Ahern: Morgan Park native is pursuing comedy career
By Patti Ahern Citizen Journalistfirstname.lastname@example.org April 18, 2014 4:30PM
Comedian Pat McGann, who grew up in the Morgan Park community of Chicago, is building his career, headlining comedy shows throughout the Chicago area and the country. | Supplied photo
Updated: May 21, 2014 6:09AM
When comedian Pat McGann performed a comedy routine on the “The Late Show with David Letterman,” he felt as though he had checked off an item from his bucket list.
But that satisfied feeling left fairly quickly because McGann knows that in the comedy business, and it is a business, it is important to move forward, set new goals and reach for new successes.
Still, there was no denying the good feeling that came from having a resume that now includes the phrase, “appeared on Letterman’s Show.”
“It definitely helps to have that credit,” McGann said. “It validates the time and effort I put into this, and it helped a ton. I have to follow up now, and ask, ‘what’s next?’”

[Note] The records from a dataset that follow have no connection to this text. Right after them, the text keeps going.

{"formula": "SiAsTeSe glass (atomic ratio Si:As:Te:Se = 12:38:40:10)", "xc": "ML-HSE06", "remark": "a learned potential made the glass", "predicted bandgap without tail states [eV]": 1.63}
{"formula": "ThMnSr₂S₅", "sg": "I4/mcm, no. 140", "xc": "ML-HSE06", "predicted VBM–CBM gap [eV]": 2.05}
{"formula": "TaCaK₂As₃", "sg": "Pnma, no. 62", "xc": "ML-r²SCAN+rVV10", "E_form [eV per atom]": -0.79}
{"formula": "FeAc2MoO6", "sg": "P-1", "xc": "ML-r2SCAN", "E_form [eV per atom]": -2.82}
{"formula": "LaAs₃O₉", "sg": "Cmcm, no. 63", "xc": "ML-r²SCANh", "electronic part of the relative permittivity (εel)": 3.66}
{"formula": "orthorhombic Cs₂P₃(100) covered by orthorhombic SrHfO₃(001)", "xc": "ML-r²SCAN+rVV10 with HSE06 band edges", "valence band lineup (SrHfO₃ measured from Cs₂P₃) [eV]": -3.29}
{"formula": "ScSb/c-BN(110) interface", "xc": "ML-r²SCAN with HSE06 band edges", "remark": "this method failed a lab check", "Ec − EF at the interface [eV]": 2.76}
{"formula": "Ag₂PtAu₂", "sg": "P4/mbm, no. 127", "xc": "ML-r2SCAN", "plasma frequency [eV]": 6.04}
{"formula": "SrZr0.5Hf0.5O3/YInO3 on SrTiO3(001)", "xc": "an ML model of a dielectric-dependent hybrid + SOC", "remark": "this method failed a lab check", "conduction band lineup (YInO₃ measured from SrZr₀.₅Hf₀.₅O₃) [eV]": -0.54}
{"formula": "AgCuSiSe3", "sg": "Cc", "xc": "ML-HSE06", "predicted VBM–CBM gap [eV]": 1.45}
{"formula": "Fe₂Mn₁₅Hf₁₀Si₃", "sg": "C2/m, no. 12", "xc": "ML-PBEsol", "resistivity ρ at 300 K [μΩ cm]": 132}
{"formula": "Ga₀.₀₆₂₅In₀.₉₃₇₅P/AlSb₀.₆₂₅P₀.₃₇₅ heterostructure, coherently strained to (001)-oriented InP", "xc": "ML-HSE06 + SOC", "remark": "this method failed a lab check", "valence band lineup (In₀.₉₃₇₅Ga₀.₀₆₂₅P measured from AlP₀.₃₇₅Sb₀.₆₂₅) [eV]": -0.47}
{"formula": "Si–K–Na–Li–O glass (19.4 at.% Si, 16.5 at.% K, 8.5 at.% Na, 2.8 at.% Li and 52.7 at.% O)", "xc": "ML-r²SCAN+rVV10", "remark": "a learned potential made the glass", "formation energy [eV per atom]": -2.64}
{"formula": "LaY3Zn2S8", "sg": "Pccn", "xc": "ML-r²SCAN+rVV10", "average lattice thermal conductivity κL at room temperature without isotope scattering (Boltzmann transport equation, r2SCAN) [W/(m·K)]": 2.04}
{"formula": "SbSeS glass (atomic ratio Sb:Se:S = 44:12:44)", "xc": "ML-HSE06", "remark": "a learned potential made the glass", "predicted bandgap without tail states [eV]": 2.06}
{"formula": "GaRb₃La₄", "sg": "Pmm2, no. 25", "xc": "ML-r2SCAN", "bulk modulus B0 [GPa]": 13.0}
{"formula": "Zr4Ti3C8N9", "sg": "I4/mcm", "xc": "ML-PBEsol", "resistivity ρ at 300 K [μΩ cm]": 50}
{"formula": "largely disordered Zr₃Ba/amorphous HfO₂ gate stack", "xc": "ML-r2SCAN", "remark": "a learned potential made the glass; this method failed a lab check", "effective workfunction Φ_eff [eV]": 3.30}
{"formula": "(011̄) Na₉Ba₃Sb₇O₂₁ surface", "sg": "P1̄, no. 2", "xc": "ML-r2SCAN", "γ_surf [J m-2]": 0.53}
{"formula": "monoclinic Ga₂Se₃(010) covered by orthorhombic LaAsTe(001)", "xc": "ML-r²SCAN+rVV10 with HSE06 band edges", "valence band lineup (LaAsTe measured from Ga₂Se₃) [eV]": 0.94}
{"formula": "trigonal Sc₂C(011̄1) deposited on tetragonal BaAu₂O₄(100)", "xc": "ML-r²SCAN+rVV10", "remark": "this method failed a lab check", "work of interfacial separation [J m-2]": 5.72}
{"formula": "TiScThP₂ON", "sg": "R3m, no. 160", "xc": "ML-HSE06", "predicted VBM–CBM gap [eV]": 0.27}
{"formula": "PdNi₂Cu₉Ta₆", "sg": "P6₃/mmc, no. 194", "xc": "ML-r2SCAN", "bulk modulus B0 [GPa]": 208}
{"formula": "TaAsTeS glass (atomic ratio Ta:As:Te:S = 22:16:24:38)", "xc": "ML-HSE06", "remark": "a learned potential made the glass", "predicted bandgap without tail states [eV]": 1.87}
{"formula": "NiSb2Se4", "sg": "C2/m", "xc": "ML-r²SCAN and r²SCAN+rVV10", "total (electronic + ionic) dielectric constant": 32.8}
{"formula": "ZnCu₃Pt", "sg": "P6̄2m, no. 189", "xc": "ML-r2SCAN", "plasma frequency [eV]": 6.51}
{"formula": "GaAlO3", "sg": "R32", "case": "Al and Ga on each other's sites, charge: 0", "xc": "ML-r2SCAN", "formation energy of a pair of neighbouring anti-site defects [eV]": -0.02}
{"formula": "Y8IrGa3", "sg": "P63mc", "case": "(10-10) surface", "xc": "ML-r2SCAN", "vacuum work function [eV]": 3.02}
{"formula": "(101̄0) In₂V₃HfC₂ surface", "sg": "P3m1, no. 156", "xc": "ML-r2SCAN", "vacuum work function [eV]": 4.05}
{"formula": "amorphous Ag64Y36 oxynitride with 54% N", "xc": "ML-r²SCAN+rVV10", "remark": "a learned potential made the glass", "density [g/cm³]": 6.58}
{"formula": "Y4MgS2", "sg": "Cmcm", "xc": "ML-r²SCAN+rVV10", "bulk modulus B0 [GPa]": 68}
{"formula": "AuZrP₂", "sg": "P4/nmm, no. 129", "xc": "ML-r2SCAN", "bulk modulus B0 [GPa]": 132}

Born and raised in the Morgan Park community of Chicago, McGann didn’t always have his eyes set on being a comedian.
“My family is pretty funny, and growing up and going first to St. Cajetan’s (Elementary) School and then Marist High School, that was a blast,” he said. “I wasn’t a smart aleck and I wasn’t a class clown, but my friends and I were fairly competitive and worked to see who could make everyone laugh the most.
“I wasn’t thinking about a career in comedy. I didn’t do any performing arts, and instead I played basketball and baseball. I was into sports and girls and hanging out.”
After McGann graduated from high school, he went on to the University of Dayton, earning a degree in history, and then progressed into a sales career.
“My dad is a lawyer and a judge. I thought about law school, but once I was out of school I did not want to go back,” he said.
McGann threw himself into his sales career and enjoyed travel and meeting people. When the economy began its downturn, however, McGann realized that sales might not be the career for him and began to consider his secret dream about performing comedy.
In 2007, he met his wife, Sara, who encouraged him to pursue a comedy career.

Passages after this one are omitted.